Why Unix needs a standard way to deal with the file durability problem

April 17, 2016

One of the reactions to my entry on Unix's file durability problem is the obvious pragmatic one. To wit, that this isn't really a big problem because you can just look up what you need to do in practice and do it (possibly with some debate over whether you still need to fsync() the containing directory to make new files truly durable or whether that's just superstition by now). I don't disagree with this pragmatic answer and it's certainly what you need to do today, but I think to stick to it is to not see why Unix as a whole should have some sort of agreed on standard for this.

An agreed on standard would help both programmers and kernel developers. On the side of user level programmers, it tells us not just what we need to do in order to achieve file durability today but also what we need to do in order to future-proof our code. A standard amounts to a promise that no sane future Unix setup will add an additional requirement for file durability. If our code is working right today on Solaris UFS or Linux ext2, it will keep working right tomorrow on Linux ext4 or Solaris ZFS. Without a standard, we can't be sure about this and in fact some programs have been burned by it in the past, when new filesystems added extra requirements like fsync()'ing directories under some circumstances.

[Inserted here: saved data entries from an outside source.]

{"formula": "one Ga atom on a free-standing octahedral (1T) PtS₂ monolayer missing one S atom from its upper face", "xc": "r2SCAN+rVV10", "remark": "this method missed its lab check; may not be converged", "energy relative to the free atom (at the transition state for passing through) [eV]": -1.52, "energy relative to bulk Ga (at the transition state for passing through) [eV]": 1.51, "energy relative to an adatom on the pristine sheet (at the transition state for passing through) [eV]": 0.28}
{"formula": "the gas-phase ligand exchange TiF4 + Al(CH3)2Cl → TiClF3 + Al(CH3)2F", "xc": "collision-limit rate theory on PW6B95-D3(BJ)//ωB97X-D3(BJ)", "remark": "not checked against measurements; no saddle was found, and the real rate may be far lower", "log10 of an upper bound on the rate constant in cm³ molecule⁻¹ s⁻¹ (100 °C, high-pressure limit)": -9.7, "log10 of an upper bound on the rate constant in cm³ molecule⁻¹ s⁻¹ (200 °C, high-pressure limit)": -9.6, "log10 of an upper bound on the rate constant in cm³ molecule⁻¹ s⁻¹ (300 °C, high-pressure limit)": -9.5, "log10 of an upper bound on the rate constant in cm³ molecule⁻¹ s⁻¹ (400 °C, high-pressure limit)": -9.5}
{"formula": "HfO₂ (polar orthorhombic, No. 29) doped with Y and Ta on 12.5% and 12.5% of the cation sites respectively", "case": "fully relaxed, one Hf₂₄Y₄Ta₄O₆₄ special quasirandom structure (SQS), single-domain, x_1 along the long axis and x_3 along P, with P referenced to fluorite", "xc": "r2SCAN", "remark": "not checked against measurements", "elastic constant C11 [GPa]": 337, "elastic constant C22 [GPa]": 392, "elastic constant C33 [GPa]": 382, "elastic constant C23 [GPa]": 127, "elastic constant C13 [GPa]": 97, "elastic constant C12 [GPa]": 130}
{"formula": "amorphous Al2O3 on amorphous Si3N4", "case": "Al atom (bonded to 4 O at 1.72 to 1.82 Å; 5.3 Å into the amorphous Al2O3 from the interface) in a stack", "xc": "r2SCAN ΔSCF on HSE06 geometries", "remark": "atoms' shifts narrowly missed their lab check; one small model of the interface; the frozen core made Al's shifts 12% off in test molecules", "core-level Al 2p binding-energy shift (relative to the mean line inside the amorphous Al2O3) [eV]": -0.27}
{"formula": "one F atom + pristine 1L-WS₂ (1H phase, no substrate)", "case": "at the saddle point for passage through the sheet", "xc": "rev-vdW-DF2 on r2SCAN+rVV10 geometries", "net spin moment [μB]": 1}
{"formula": "Ta2Be", "sg": "I4/mcm", "xc": "r2SCAN with spin–orbit coupling + Boltzmann transport", "remark": "the same calculation in r2SCAN missed its lab check; the mean free path is too short for Boltzmann transport to be reliable", "electron mean free path at 295 K, as ρλ over the phonon-limited resistivity (along a) [nm]": 3.58, "electron mean free path at 295 K, as ρλ over the phonon-limited resistivity (along c) [nm]": 3.77, "current-weighted electron mean free path at 295 K (along a) [nm]": 3.94, "current-weighted electron mean free path at 295 K (along c) [nm]": 4.03}
{"formula": "amorphous Al₂O₃ surface with OH at an areal density of 7.2 nm⁻²", "case": "O atom (bonded to C, and to Al of the surface) of intact adsorbed butanal, adsorbate coverage of 0.90 per nm²", "xc": "r2SCAN ΔSCF on r2SCAN+rVV10 geometries", "remark": "one small patch, and a learned potential made the glass; the surface is metastable, as it has a lower form; less sure, as electrons probably drifted into a level that the hole pulls down", "core-level O 1s binding energy (from the vacuum level of the adsorbate-free surface, calibrated to one measured line) [eV]": 538.75, "core-level O 1s binding-energy shift (relative to the substrate's own line) [eV]": 2.72, "final-state (screening) part of the O 1s shift (relative to the substrate's own line) [eV]": 0.28}
{"formula": "MoO₂I₂* → MoO₂I* + I* on the Si-terminated tetragonal MoSi₂(112) surface", "xc": "RPBE//rev-vdW-DF2", "remark": "the barrier may be too low, as DFT didn't follow the whole path; the top lies below the separated reactants or products", "energy of the transition state relative to the gas-phase reactant [eV]": -1.46}
{"formula": "GaN", "sg": "P6₃mc", "case": "hexagonal wurtzite, shear plane (11-20), shear direction [0001], cell otherwise free to deform", "xc": "RPBE", "remark": "not checked against measurements; in r2SCAN an instability sets in before the peak", "engineering shear strain at the peak stress [%]": 38.5}
{"formula": "loss of one H atom from adsorbed CH₂CHN to the Al/Ni-terminated NiAl(110) surface, leaving CHCHN* and H*", "xc": "RPBE//rev-vdW-DF2", "activation barrier from the adsorbed reactant [eV]": 0.85}
{"formula": "La on Si's site in a stack of amorphous SiO2 between TaN(001) electrodes with 4.0 more O per nm²", "case": "3.7 Å from the electrode's outer plane at interface 1, in the amorphous SiO2, at a site bonded to 4 O, 8.0×10¹³ per cm²", "xc": "PBEsol", "remark": "one site in one model; includes another atom's leaving its site; only its sign was checked against measurements", "shift of the electron barrier (positive if the effective work function rises) [eV]": -0.62}
{"formula": "one boron atom incorporated on the titanium sublattice of C54-type TiSi₂ at 4.7 Å below the silicon-terminated (111) face", "case": "axis convention a < b < c, B relaxes away from the substitutional site", "xc": "rev-vdW-DF2", "remark": "this method missed its lab check on pure metals; the clean surface is partly reconstructed; metastable, as the impurity lies lower away from the site", "substitution energy (B taken from gaseous BH3 minus 3/2 H2, Ti returned to solid Ti) [eV]": 3.68}
{"formula": "a-Si₂N₂O with coverages of 1.7 nm⁻² for NH₂, 3.4 nm⁻² for OH and 3.4 nm⁻² for NH", "case": "etch step (*NH)(*O)SiF2 + HF(g) + HF(g) → (*O)SiF3···*NH2 + HF(g) (HF adding across the Si-N back bond, with a second HF as the proton's relay; once the site has reacted with 1 HF), at the Si initially coordinated to two F (1.58, 1.60 Å), one O (1.62 Å) and one N (1.68 Å), 1.18 nm² surface cell", "xc": "r2SCAN+rVV10", "remark": "its edge-sharing tetrahedra may be unusually reactive; one patch of a glass that a learned potential made; one site of one small amorphous model; the surface is metastable, as it has a lower form", "highest occupied level of the slab (after the step, with any gaseous product gone, relative to vacuum) [eV]": -5.98, "lowest unoccupied level of the slab (after the step, with any gaseous product gone, relative to vacuum) [eV]": -1.55, "change in the cell's outward dipole (after the step, with any gaseous product gone, from the surface before the step) [e Å]": -0.33}
{"formula": "isolated Pd atom on suspended pristine graphene", "case": "at the relaxed adatom position", "xc": "r2SCAN+rVV10", "remark": "this method missed its lab check", "distance from the sheet's mid-plane [Å]": 2.10}
{"formula": "Ge", "case": "Niᵢ diffusion, path: the lowest for long-range travel, charge 0", "xc": "PBEsol", "remark": "an unconfirmed saddle; the same calculation in r2SCAN missed its lab check", "lowest principal value of the saddle's elastic dipole less the ground state's orientation average (positive if it expands the crystal) [eV]": -2.8, "middle principal value of the saddle's elastic dipole less the ground state's orientation average (positive if it expands the crystal) [eV]": -2.7, "highest principal value of the saddle's elastic dipole less the ground state's orientation average (positive if it expands the crystal) [eV]": 1.2}
{"formula": "Si(100)-p(2×2) (clean, buckled dimers)", "case": "surface Si atom (bonded to 3 Si, and to Si of the adsorbate; 0.3 Å below the adsorbate-free surface's top heavy atom; one of 2 alike) beside reacted Si2H6 (split into 2 × SiH3 (on Si)), adsorbate coverage of 0.85 per nm²", "xc": "PBEsol ΔSCF on r2SCAN+rVV10 geometries", "remark": "its lab check passed, but had no case like this; other products may be lower", "core-level Si 2p3/2 binding energy (from the vacuum level of the adsorbate-free surface, calibrated to one measured line) [eV]": 104.29, "core-level Si 2p3/2 binding-energy shift (relative to the substrate's own line) [eV]": -0.05}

(This doesn't mean that all future Unix setups will abide by this, of course. It just means that we can say 'your system is clearly broken, this is your problem and not a fault in our code, fix your system setup'. After all, even today people can completely disable file durability through configuration choices.)

On the side of kernel people and filesystem developers, it tells both parties how far a sensible filesystem can go; it becomes a 'this far and no further' marker for filesystem write optimization. Filesystem developers can reject proposed features that break the standard as 'it breaks the standard', and if they don't the overall kernel developers can. Filesystem development can entirely avoid both a race to the bottom and strained attempts to read the POSIX specifications so as to allow ever faster but more dangerous behavior (and also the ensuing arguments over just how one group of FS developers read POSIX).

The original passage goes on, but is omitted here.